If you spent your grade school years in California, you know about the chain of 21 missions that Father Junipero Serra helped to establish along the coast from San Diego to Sonoma. Last month, Grammy and I took the kids to see the northernmost mission in that chain.
I allowed 2 hours for the drive, but it took less than that in the morning. (The trip home, however, took more than 3 hours, UGH.)
Since we'd been in the car ever since 7:30 when we loaded up to take the teens to school, our first stop after parking was to use the bathrooms at the Cheese Factory. As we walked in, I told the kids, "When I was a little girl, you could watch them make cheese through huge windows over there." The cashier said, "That was a long time ago." I rounded the corner to discover that the windows had been knocked out and the store area had been extended to be more of a gift shop/cafe. Thanks a lot, lady. As if I need to be reminded that I'm old.

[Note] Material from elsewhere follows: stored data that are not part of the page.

Relaxed structures from a DFT study of Ti on Si's site at the Si core of the basal 90° Shockley partial in SiC (P63mc)

They can include metastable forms and reference structures, such as a clean host or a free molecule. Learned potentials proposed many of the starting structures, and made any amorphous part.

The defect in the dipole's cell (C448Si447Ti, charge +2), relaxed in r2SCAN:
896
Lattice="19.5304 -20.1947 -1.4829 17.7455 20.1947 1.5496 0 0 12.3107" pbc="T T T"
C 7.011 -2.977 -0.084
Si 5.333 -2.252 -0.101
C 19.098 -17.969 -0.025
Si 20.901 -17.344 -0.029
C 20.981 -15.45 -0.006
C 15.687 -15.422 0
Si 17.465 -14.798 0.001
Si 22.776 -14.828 -0.001
C 17.498 -12.906 0.018
C 22.814 -12.921 0.023
Si 15.736 -12.274 0.02
Si 21.042 -12.286 0.022
Si 26.389 -12.319 0.045
C 10.429 -10.414 0.026
C 15.736 -10.396 0.036
C 21.053 -10.39 0.039
C 26.399 -10.398 0.05
Si 13.964 -9.776 0.036
Si 19.273 -9.759 0.041
Si 24.62 -9.753 0.046
C 8.649 -7.949 0.006
Si 10.421 -7.353 0.038
C 31.811 -5.317 0.028
Si 6.935 -4.849 -0.032
Si 28.192 -4.607 0.046
C 33.726 -2.808 0.002
C 28.194 -2.608 0.033
Si 31.962 -2.153 -0.008
C 13.942 -7.899 0.052
C 19.253 -7.862 0.058
C 24.618 -7.831 0.059
C 29.974 -7.828 0.051
Si 15.697 -7.257 0.059
Si 21.024 -7.232 0.061
Si 26.401 -7.19 0.06
C 10.414 -5.505 0.062
C 15.647 -5.374 0.082
C 20.974 -5.337 0.078
C 26.391 -5.257 0.071
Si 12.14 -4.816 0.083
Si 17.394 -4.727 0.084
Si 22.741 -4.697 0.082
C 12.086 -2.932 0.129
C 17.282 -2.834 0.104
C 22.635 -2.796 0.104
Si 15.483 -2.218 0.118
Si 20.798 -2.19 0.103
Si 26.288 -2.127 0.099
C 15.261 -0.333 0.145
C 20.597 -0.302 0.12
Si 18.774 0.326 0.117
Si 24.047 0.424 0.123
Ti 28.56 0.387 0.09
Si 10.321 -2.406 0.155
C 26.108 -0.198 0.177
Si 13.429 0.28 0.194
C 9.898 -0.573 0.451
C 8.31 -0.557 1.101
C 4.436 -2.873 1.45
Si 7.891 -2.389 1.442
C 2.927 -0.317 1.418
Si 4.758 0.294 1.369
C 4.936 2.184 1.433
Si 6.778 2.767 1.439
Si 18.25 -17.329 1.52
C 23.655 -15.471 1.533
C 18.327 -15.439 1.536
Si 14.836 -14.772 1.542
Si 20.112 -14.81 1.537
Si 7.767 -7.345 1.538
C 7.78 -5.492 1.521
C 31.022 -2.78 1.549
Si 2.712 -2.212 1.455
Si 34.669 -2.186 1.537
C 29.744 -0.271 1.511
C 34.869 -0.29 1.504
Si 36.682 0.335 1.51
Si 31.479 0.397 1.487
C 31.587 2.277 1.534
Si 33.369 2.89 1.534
C 6.819 4.676 1.494
C 12.207 9.777 1.55
Si 10.431 10.431 1.543
C 15.8 12.311 1.532
C 21.1 12.286 1.535
Si 17.585 12.933 1.529
Si 22.872 12.891 1.535
Si 12.244 12.969 1.528
C 17.643 14.827 1.509
C 22.909 14.766 1.512
Si 14.1 15.484 1.508
Si 19.435 15.454 1.503
C 19.551 17.351 1.473
Si 17.809 17.997 1.477
C 14.855 -12.893 1.557
C 20.15 -12.912 1.557
C 25.488 -12.946 1.576
Si 13.093 -12.265 1.559
Si 18.384 -12.28 1.56
Si 23.712 -12.297 1.567
C 13.088 -10.403 1.571
C 18.389 -10.392 1.576
C 23.726 -10.389 1.581
Si 11.314 -9.801 1.568
Si 16.614 -9.763 1.578
Si 21.943 -9.756 1.582
Si 27.292 -9.755 1.592
C 11.303 -7.942 1.578
C 16.59 -7.874 1.595
C 21.932 -7.848 1.597
C 27.298 -7.822 1.597
Si 13.055 -7.295 1.593
Si 18.353 -7.242 1.599
Si 23.71 -7.213 1.6
Si 29.084 -7.187 1.591
C 13.021 -5.423 1.618
C 18.299 -5.354 1.618
C 23.675 -5.305 1.614
C 29.101 -5.246 1.584
Si 9.543 -4.914 1.602
Si 14.753 -4.751 1.625
Si 20.056 -4.715 1.62
Si 25.455 -4.652 1.617
Si 30.939 -4.682 1.572
C 19.942 -2.82 1.637
C 25.385 -2.728 1.636
Si 18.128 -2.202 1.643
Si 23.514 -2.166 1.638
Si 29.248 -2.115 1.571
Si 21.443 0.349 1.649
C 10.511 2.085 1.647
C 15.943 2.203 1.642
C 21.263 2.233 1.627
C 26.422 2.417 1.634
Si 12.305 2.769 1.644
Si 17.701 2.84 1.629
Si 22.988 2.893 1.634
Si 28.168 3.036 1.562
C 12.238 4.672 1.601
C 17.617 4.728 1.603
C 22.927 4.766 1.6
C 28.179 4.872 1.561
Si 8.627 5.285 1.56
Si 14.02 5.331 1.599
Si 19.377 5.37 1.598
Si 24.665 5.442 1.592
Si 29.951 5.459 1.555
C 8.636 7.218 1.554
C 13.993 7.24 1.576
C 19.341 7.26 1.578
C 24.646 7.304 1.575
C 29.954 7.321 1.568
Si 12.204 7.861 1.568
Si 17.558 7.882 1.575
Si 22.869 7.902 1.575
Si 28.182 7.928 1.569
C 17.551 9.773 1.556
C 22.858 9.77 1.561
Si 15.777 10.408 1.55
Si 21.089 10.402 1.555
Si 26.398 10.386 1.566
C 9.559 -3.085 1.666
C 14.655 -2.858 1.655
Si 12.869 -2.259 1.677
C 17.93 -0.316 1.655
C 23.315 -0.274 1.666
Si 16.109 0.31 1.673
C 12.58 -0.377 1.759
Si 26.626 0.598 1.829
Si 10.706 0.186 1.891
Si 7.492 0.208 2.748
C 5.617 -0.358 2.879
Si 28.953 0.562 2.907
Si 6.935 -4.849 3.046
C 7.011 -2.977 2.994
Si 5.332 -2.252 2.976
C 32.268 -0.267 3.032
Si 2.072 0.322 2.966
C 7.685 2.106 2.968
C 2.237 2.214 2.988
Si 4.055 2.826 2.98
Si 5.93 5.331 3.035
C 14.975 14.842 3.049
C 20.288 14.81 3.047
Si 22.07 15.425 3.042
Si 16.78 15.466 3.045
C 16.892 17.365 3.021
C 19.102 -17.969 3.056
Si 20.902 -17.344 3.051
C 20.982 -15.45 3.072
C 15.688 -15.423 3.076
Si 17.465 -14.798 3.078
Si 22.776 -14.827 3.077
C 17.499 -12.906 3.095
C 22.814 -12.921 3.101
Si 15.738 -12.272 3.098
Si 21.042 -12.286 3.1
Si 26.389 -12.319 3.123
C 10.429 -10.411 3.105
C 15.736 -10.395 3.113
C 21.053 -10.39 3.117
C 26.399 -10.398 3.127
Si 13.964 -9.775 3.114
Si 19.273 -9.759 3.119
Si 24.62 -9.753 3.124
C 8.649 -7.948 3.083
C 13.942 -7.898 3.13
C 19.253 -7.861 3.135
C 24.617 -7.831 3.136
C 29.975 -7.83 3.131
Si 10.421 -7.353 3.116
Si 15.697 -7.257 3.137
Si 21.024 -7.232 3.138
Si 26.4 -7.188 3.138
C 10.414 -5.506 3.139
C 26.388 -5.258 3.147
C 31.818 -5.323 3.114
Si 28.187 -4.602 3.124
C 33.743 -2.816 3.085
C 28.186 -2.623 3.102
Si 31.986 -2.158 3.08
Si 34.06 0.351 3.055
C 34.207 2.241 3.069
C 29.001 2.393 3.082
Si 9.545 2.692 3.138
Si 30.78 2.954 3.078
C 9.528 4.626 3.117
C 14.937 4.71 3.143
C 20.279 4.74 3.139
C 25.547 4.844 3.135
C 30.809 4.818 3.09
Si 11.321 5.295 3.131
Si 16.709 5.355 3.138
Si 22.028 5.391 3.137
Si 27.301 5.482 3.106
C 11.311 7.219 3.109
C 16.673 7.253 3.116
C 21.998 7.272 3.117
C 27.296 7.333 3.107
Si 9.531 7.861 3.094
Si 14.885 7.873 3.112
Si 20.219 7.889 3.114
Si 25.52 7.923 3.113
C 9.538 9.786 3.082
C 14.883 9.773 3.092
C 20.208 9.77 3.096
C 25.511 9.778 3.106
Si 13.106 10.413 3.086
Si 18.438 10.406 3.091
Si 23.737 10.393 3.098
C 13.127 12.329 3.071
C 18.457 12.302 3.071
C 23.74 12.263 3.079
Si 14.921 12.943 3.068
Si 20.234 12.922 3.069
C 15.647 -5.374 3.159
C 20.975 -5.336 3.154
Si 12.14 -4.816 3.161
Si 17.394 -4.727 3.161
Si 22.742 -4.695 3.157
C 12.086 -2.932 3.207
C 17.282 -2.834 3.18
C 22.639 -2.793 3.171
Si 10.321 -2.406 3.233
Si 15.483 -2.218 3.194
Si 20.802 -2.19 3.173
Si 26.266 -2.094 3.19
C 15.26 -0.333 3.22
C 20.609 -0.302 3.182
Si 18.78 0.326 3.185
Si 24.09 0.39 3.242
C 13.248 2.171 3.195
C 18.613 2.216 3.169
C 23.875 2.268 3.174
Si 15.02 2.819 3.176
Si 20.357 2.857 3.165
Si 25.563 2.997 3.181
C 25.945 -0.212 3.334
Si 13.429 0.279 3.27
C 9.898 -0.573 3.529
C 8.31 -0.557 4.178
Si 4.757 0.294 4.447
C 4.435 -2.873 4.528
Si 7.891 -2.389 4.519
Si 2.711 -2.212 4.534
C 2.925 -0.316 4.498
C 29.622 -0.202 4.461
Si 31.436 0.389 4.548
C 4.936 2.184 4.511
Si 6.777 2.767 4.517
C 18 19.893 4.533
Si 18.246 -17.33 4.597
C 23.655 -15.471 4.612
C 18.326 -15.44 4.614
Si 14.836 -14.771 4.618
Si 20.111 -14.811 4.615
C 14.857 -12.892 4.634
C 20.15 -12.912 4.635
Si 13.094 -12.265 4.636
Si 18.384 -12.281 4.638
Si 23.712 -12.298 4.645
C 13.088 -10.403 4.65
Si 11.314 -9.802 4.647
Si 7.767 -7.345 4.616
C 7.78 -5.492 4.599
Si 30.93 -4.67 4.649
C 31.003 -2.763 4.624
Si 34.676 -2.187 4.619
Si 29.218 -2.071 4.611
C 34.886 -0.292 4.597
Si 36.689 0.335 4.596
C 31.587 2.275 4.603
Si 33.368 2.887 4.609
Si 28.165 3.038 4.638
C 6.819 4.676 4.572
C 28.178 4.876 4.632
Si 8.627 5.285 4.638
Si 29.95 5.461 4.633
C 8.636 7.218 4.632
C 29.954 7.324 4.645
Si 12.205 7.861 4.646
Si 28.181 7.931 4.647
C 12.208 9.777 4.628
C 17.551 9.773 4.633
C 22.856 9.772 4.639
Si 10.432 10.431 4.621
Si 15.777 10.407 4.628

We were there early enough that we got to see the park staff raising the flags.
It was a beautiful day, and it felt so good to get out of the house.
We walked around, admiring the historical structures and the interesting silhouettes.

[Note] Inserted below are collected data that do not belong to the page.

O 9.871 -0.435 4.145
O 6.586 3.777 4.805
Hf 6.576 1.728 5.212
O 8.658 1.679 5.634
O 8.658 4.952 6.297
Si 9.866 1.651 6.713
O 9.868 2.866 7.786

A periodic cell (Hf30O120Si29, charge -2, net moment 2 μB), relaxed in HSE06:
179
Lattice="9.8718 3.2906 8.9562 3.2906 -9.8718 -8.9562 -3.2906 9.8718 -8.9562" pbc="T T T"
O -0.001 0.441 -16.753
Si 0.008 1.648 -15.674
O 1.203 -1.651 -15.265
O 1.218 1.65 -14.598
Hf 3.311 1.635 -14.185
O 3.283 -0.422 -13.767
O 0.02 3.715 -13.115
Si 3.299 -1.64 -12.704
Hf 0.007 1.636 -12.694
O 2.064 -4.939 -12.269
O 2.071 1.65 -12.267
O 4.49 1.66 -12.268
O 2.072 -1.643 -11.628
O 4.473 -1.629 -11.593
Si 3.281 -4.943 -11.202
Si 3.287 1.657 -11.194
Hf -0.002 4.931 -11.204
O -0.001 0.432 -10.782
O -0.006 2.852 -10.786
O 6.577 0.478 -10.677
O 6.588 2.901 -10.743
O 3.289 -6.149 -10.117
O 3.287 -3.729 -10.128
O 3.287 0.448 -10.112
O 3.284 2.866 -10.115
Hf 3.287 -8.231 -9.706
Hf 3.313 -1.64 -9.722
Si -0.002 1.644 -9.707
Si 6.586 1.709 -9.66
Hf 3.292 4.958 -9.7
O 1.22 -1.636 -9.299
O 5.348 -1.629 -9.269
O -1.219 4.928 -9.299
O 1.201 4.931 -9.302
O 5.371 4.94 -9.281
O 5.378 -4.913 -8.652
O -1.251 8.227 -8.664
O 1.208 1.649 -8.631
O 5.367 1.697 -8.591
O 7.798 1.695 -8.585
Hf 3.305 -4.933 -8.227
Si 6.582 -1.631 -8.233
Hf 3.29 1.652 -8.213
Si -0.009 4.93 -8.221
Si 6.586 4.941 -8.211
O 3.304 -7.011 -7.795
O 3.285 -2.862 -7.801
O 3.28 -0.429 -7.794
O 3.28 3.71 -7.779
O 3.286 6.11 -7.82
O 6.587 -2.845 -7.142
O 6.581 -0.426 -7.134
O -0.003 3.716 -7.146
O 6.58 3.734 -7.124
O -0.015 6.131 -7.142
O 6.615 6.144 -7.13
Hf 6.599 -4.924 -6.735
Si 3.287 -1.648 -6.729
Hf -0.006 1.647 -6.72
Hf 6.586 1.649 -6.706
Si 3.285 4.937 -6.715
Hf 0.122 8.228 -6.738
O 2.025 8.189 -6.448
O 2.125 -4.946 -6.313
O 4.533 -4.939 -6.317
O 2.073 1.635 -6.307
O 4.501 1.631 -6.297
O 8.652 1.64 -6.277
O 4.502 -1.652 -5.656
O 2.079 -1.65 -5.646
O 8.656 -1.642 -5.641
O 2.077 4.918 -5.635
O 4.5 4.927 -5.64
O 8.668 4.934 -5.641
Si 3.329 -4.947 -5.234
Hf 6.578 -1.644 -5.229
Si 3.285 1.618 -5.235
Si 9.885 1.639 -5.224
Hf 6.579 4.941 -5.229
Hf -0.004 4.953 -5.233
O 6.585 -6.145 -4.821
O 6.586 -3.723 -4.817
O 0.003 0.438 -4.813
O 6.577 0.432 -4.803
O -0.007 2.859 -4.82
O 6.583 2.855 -4.81
O -0.002 7.002 -4.798
O 6.594 7.014 -4.817
O 3.315 -3.733 -4.168
O 9.867 -3.709 -4.16
O 3.287 0.411 -4.163
O 3.284 2.818 -4.151
O 9.871 0.43 -4.138
O 9.875 2.853 -4.145
O 3.291 6.921 -3.962
O 3.331 9.497 -4.008
Hf 3.284 -1.658 -3.751
Si 6.582 -4.938 -3.74
Hf 9.856 -1.647 -3.723
Si 6.583 1.646 -3.729
Si -0.002 1.651 -3.739
Hf 3.285 4.881 -3.737
Si 6.584 8.227 -3.743
O 1.208 -1.651 -3.324
O 5.359 -1.648 -3.323
O 7.778 -1.646 -3.316
O 1.197 4.897 -3.321
O 5.381 4.903 -3.324
O 7.8 4.934 -3.32
O 5.365 -4.944 -2.671
O 7.789 -4.932 -2.659
O 1.211 1.65 -2.664
O 5.363 1.651 -2.665
O 7.796 1.652 -2.657
O 7.812 8.224 -2.68
O 5.41 8.225 -2.638
Hf 3.294 8.354 -2.386
Hf 9.867 -4.947 -2.258
Si 6.565 -1.645 -2.225
Hf 3.289 1.636 -2.245
Hf 9.88 1.64 -2.239
Si 6.586 4.925 -2.243
O 3.244 -2.864 -1.863
O 3.24 -0.434 -1.864
O 3.3 6.164 -1.868
O 9.855 -2.856 -1.818
O 9.853 -0.437 -1.809
O 3.29 3.723 -1.827
O 6.559 -2.874 -1.182
O 6.565 -0.412 -1.188
O 6.588 3.717 -1.162
O 6.591 6.14 -1.169
O 6.574 10.31 -1.161
Si 3.229 -1.648 -0.791
Si 3.297 4.967 -0.779
Hf 6.56 8.227 -0.757
Si 9.845 -1.652 -0.729
Hf 6.584 1.624 -0.738
O 4.493 1.649 -0.35
O 11.091 -4.926 -0.328
O 2.075 1.651 -0.341
O 8.669 1.652 -0.33
O 4.52 8.242 -0.32
O 4.462 -1.64 0.222
O 11.09 -1.648 0.319
O 8.659 4.933 0.325
O 4.506 4.954 0.308
O 8.649 -1.653 0.363
Si 3.289 1.656 0.737
Si 9.887 1.652 0.741
Hf 6.582 4.931 0.74
Hf 6.597 11.514 0.771
Hf 6.46 -1.646 0.884
O 6.569 0.466 1.134
O 6.576 2.868 1.17
O 6.584 7.01 1.163
O 6.578 9.435 1.164
O 9.916 0.444 1.816
O 3.285 0.452 1.812
O 3.293 2.876 1.802
O 9.879 2.866 1.816
Hf 9.934 -1.639 2.233
Si 6.58 1.641 2.245
Si 6.579 8.223 2.237
O 7.892 -1.644 2.457
O 5.375 4.944 2.646
O 7.793 4.941 2.65
O 5.363 1.658 3.309
O 7.809 1.651 3.295
O 7.787 8.222 3.317
Hf 9.856 1.642 3.731
Si 6.583 4.932 3.734
O 9.893 -0.437 4.132
O 6.586 3.74 4.814
Hf 6.582 1.529 5.238
O 8.671 1.659 5.637
O 8.664 4.953 6.299
Si 9.871 1.648 6.717
O 9.869 2.866 7.786

A periodic cell (Hf30O120Si29, charge -3, net moment 1 μB), relaxed in HSE06:
179
Lattice="9.8718 3.2906 8.9562 3.2906 -9.8718 -8.9562 -3.2906 9.8718 -8.9562" pbc="T T T"
O -0.014 0.43 -16.796
Si 0 1.611 -15.684
O 1.226 -1.646 -15.249
O 1.212 1.617 -14.603
Hf 3.308 1.64 -14.175
O 3.298 -0.426 -13.758
O 0.001 3.717 -13.117
Si 3.3 -1.655 -12.7
Hf 0.006 1.637 -12.679
O 2.067 -4.915 -12.257
O 2.085 1.648 -12.272
O 4.512 1.646 -12.291
O 2.087 -1.65 -11.616
O 4.51 -1.651 -11.614
Si 3.294 -4.945 -11.215
Si 3.313 1.646 -11.207
Hf -0.014 4.935 -11.196
O 0.004 0.439 -10.786
O 6.617 0.438 -10.788
O 0.006 2.853 -10.782
O 6.497 2.86 -10.77
O 3.301 -6.165 -10.147
O 3.292 -3.739 -10.123
O 3.315 0.426 -10.139
O 3.311 2.857 -10.129
Hf 3.245 -8.21 -9.674
Hf 3.296 -1.648 -9.72
Si 0.007 1.647 -9.673
Si 6.575 1.648 -9.711
Hf 3.3 4.932 -9.721
O 1.217 -1.631 -9.295
O 5.369 -1.638 -9.29
O -1.198 4.943 -9.303
O 5.354 4.949 -9.272
O 1.222 4.961 -9.309
O 1.26 1.64 -8.668
O 5.368 -4.942 -8.63
O 5.369 1.614 -8.623
O 7.785 1.718 -8.64
O -1.183 8.253 -8.617
Hf 3.295 -4.944 -8.216
Si 6.576 -1.642 -8.205
Hf 3.268 1.639 -8.212
Si 0.009 4.939 -8.228
Si 6.547 4.961 -8.187
O 3.288 -7.001 -7.757
O 3.321 -2.87 -7.826
O 3.312 -0.447 -7.814
O 3.291 3.725 -7.801
O 3.304 6.15 -7.793
O 0.01 3.712 -7.195
O -0.001 6.153 -7.16
O 6.563 -2.857 -7.133
O 6.591 -0.429 -7.131
O 6.56 3.743 -7.119
O 6.551 6.166 -7.103
Hf 6.59 -4.932 -6.715
Si 3.315 -1.663 -6.743
Hf 6.6 1.658 -6.725
Si 3.298 4.934 -6.722
Hf -0.019 8.206 -6.709
Hf -0.001 1.699 -6.398
O 2.077 -4.927 -6.306
O 4.5 -4.923 -6.301
O 2.118 1.609 -6.303
O 8.635 1.646 -6.287
O 4.524 1.679 -6.284
O 2.084 8.24 -6.306
O 4.502 8.234 -6.306
O 2.09 -1.71 -5.704
O 4.51 -1.646 -5.659
O 8.641 -1.691 -5.607
O 2.099 4.947 -5.643
O 4.506 4.922 -5.638
O 8.659 4.916 -5.644
Si 9.869 1.638 -5.251
Si 3.286 -4.932 -5.226
Hf 6.558 -1.644 -5.203
Si 3.307 1.646 -5.213
Hf -0.001 4.834 -5.245
Hf 6.583 4.948 -5.21
Si 3.292 8.236 -5.225
O 0.037 2.94 -4.87
O 6.575 -6.145 -4.81
O 6.578 -3.726 -4.806
O 6.578 0.436 -4.803
O 6.579 2.867 -4.796
O 0.013 7.021 -4.819
O 6.581 7.033 -4.796
O -0.031 0.371 -4.748
O 3.264 -3.724 -4.15
O 9.865 0.433 -4.151
O 9.873 2.848 -4.151
O 3.297 7.019 -4.152
O 9.903 -3.737 -4.121
O 3.36 0.437 -4.144
O 3.242 2.842 -4.114
O 3.31 9.443 -4.146
Si 6.59 -4.938 -3.728
Hf 9.88 -1.652 -3.724
Hf 3.161 -1.623 -3.739
Si 6.579 1.647 -3.731
Hf 3.276 4.937 -3.736
Si 6.579 8.254 -3.717
O 1.185 -1.277 -3.457
O 5.353 -1.645 -3.325
O 7.788 -1.647 -3.302
O 5.366 4.938 -3.32
O 7.79 4.943 -3.318
O 1.23 4.958 -3.305
O 5.365 -4.937 -2.667
O 7.794 1.643 -2.657
O 5.359 8.231 -2.658
O 7.8 8.229 -2.664
O 7.794 -4.931 -2.65
O 5.371 1.647 -2.649
O 1.175 1.191 -2.529
Hf 9.955 -4.966 -2.244
Si 6.557 -1.644 -2.247
Hf 3.288 1.618 -2.221
Hf 9.876 1.654 -2.249
Si 6.577 4.95 -2.233
Hf 3.309 8.236 -2.235
O 9.897 -2.861 -1.823
O 3.243 -2.848 -1.847
O 3.345 -0.429 -1.809
O 9.867 -0.429 -1.813
O 3.279 3.717 -1.824
O 3.294 6.145 -1.823
O 0.151 -0.325 -1.305
O 6.571 -2.854 -1.165
O 6.577 -0.433 -1.168
O 6.57 3.714 -1.184
O 6.566 6.147 -1.161
O 6.565 10.256 -1.02
Si 3.293 -1.653 -0.756
Hf 6.585 1.653 -0.751
Si 9.876 -1.65 -0.747
Si 3.295 4.931 -0.748
Hf 6.583 8.343 -0.725
O 11.06 -4.872 -0.279
O 4.503 1.646 -0.332
O 2.086 1.708 -0.319
O 8.665 1.666 -0.338
O 4.489 8.217 -0.323
O 4.515 -1.675 0.315
O 8.66 -1.659 0.324
O 11.089 -1.658 0.328
O 4.5 4.926 0.332
O 8.635 4.927 0.298
Hf 6.6 11.421 0.564
Hf 6.574 -1.649 0.737
Si 9.877 1.675 0.748
Hf 6.618 4.958 0.73
Si 3.292 1.655 0.753
O 6.565 0.43 1.134
O 6.566 2.855 1.146
O 6.575 7.007 1.184
O 6.571 9.438 1.267
O 3.3 0.435 1.819
O 9.872 0.415 1.77
O 3.301 2.862 1.834
O 9.881 2.861 1.839
Hf 9.868 -1.625 2.248
Si 6.565 1.638 2.218
Si 6.567 8.194 2.277
O 7.76 4.922 2.654
O 5.351 4.965 2.667
O 5.361 1.642 3.295
O 7.781 1.591 3.27
O 7.775 8.198 3.347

This was perfect, because in week 20 of MFW, you're supposed to do silhouettes of the students, and due to the lighting in the school room, we hadn't gotten around to it.
Seeing these and discussing the art form and what the characters are doing and such merited a "close enough!" in my book, and it felt good to cross that off the to do list.

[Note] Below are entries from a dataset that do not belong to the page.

W 2.241 14.066 7.447
W 2.241 17.144 7.444
W 0 18.731 7.449
W 2.241 20.292 7.432
W 0 21.888 7.433
W 2.241 23.455 7.433
W 0 25.051 7.431
W 2.241 26.612 7.448
W 0 28.201 7.445
W 0 31.28 7.449
W 0 34.43 7.444
W 2.241 36.016 7.449
W 0 37.57 7.439
W 0 40.666 7.446
W 0 43.704 7.423
Re 2.241 1.629 7.51
W 0 3.118 7.511
W 2.241 4.66 7.461
W 0 6.165 7.461
W 0 12.476 7.451
W 2.241 32.864 7.45
W 2.241 39.145 7.452
W 2.241 42.147 7.465
Re 0 15.602 7.57
Re 2.241 29.739 7.57
As 0 45.335 9.383
Ge 2.241 47.079 9.381
Re 0 1.399 9.647
W 2.241 2.966 9.649
W 0 4.589 9.643
W 2.241 6.143 9.622
W 0 7.745 9.605
W 2.241 9.305 9.606
W 0 10.9 9.602
W 2.241 12.464 9.605
W 0 14.03 9.608
Re 2.241 15.597 9.645
W 0 17.18 9.605
W 2.241 18.734 9.604
W 0 20.31 9.596
W 2.241 21.886 9.596
W 0 23.458 9.595
W 2.241 25.035 9.596
W 0 26.609 9.603
W 2.241 28.167 9.607
Re 0 29.743 9.644
W 2.241 31.316 9.609
W 0 32.877 9.606
W 2.241 34.448 9.606
W 0 36.037 9.61
W 2.241 37.61 9.613
W 0 39.204 9.623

Pretty soon, Grammy arrived, and we walked over to the mission.
I hadn't realized that the chain stretched all the way down to Guatemala!
Out in front of the mission.
Grammy took a picture for me.
Inside the Bell Room, Hannah checks out a model of the mission. Most kids get assigned to build a model of a mission in about 4th grade around here.
I haven't taught "California History" since Annaliese was homeschooling, so my kids haven't done that particular project, but it was neat to get to see a couple that day.
This is inside the chapel. It's a long, narrow rectangle. You can see the Stations of the Cross on the walls.
The depth of the windows shows how very thick the walls are. We talked about how the buildings were constructed, and why they might have chosen to make a big rectangle with an open courtyard inside.
Our family is not Catholic, so the items near the altar were unfamiliar to my kids.
This picture shows the layout of the mission, and how it looked back in the day. Note the well and the 3 ovens inside the courtyard.
The courtyard was very pleasant.
Here's that well, and some benches to enjoy the pretty trees and plants. I identified several plants to the kids that day, but I doubt they remember many of them.
Except maybe the HUGE CACTUS patch.
There's one of the ovens. And Hannah is checking out another cooking area of some sort.
"Where's Jack? He's camouflaged against the cacti!
There he is!
Jack took this picture of Grammy and I near the outdoor ovens.
And then it was back to more cactus. Some of the cacti even had blooms on them.
This scary monster cactus was out in front of the mission.
And another kind of cactus over there.
Cactus and roses growing together. The blooms are cactus, the leaves are roses.
Grammy brought the kids mission coloring books, which were a huge hit.
Katie, especially, has spent a lot of her free time coloring hers.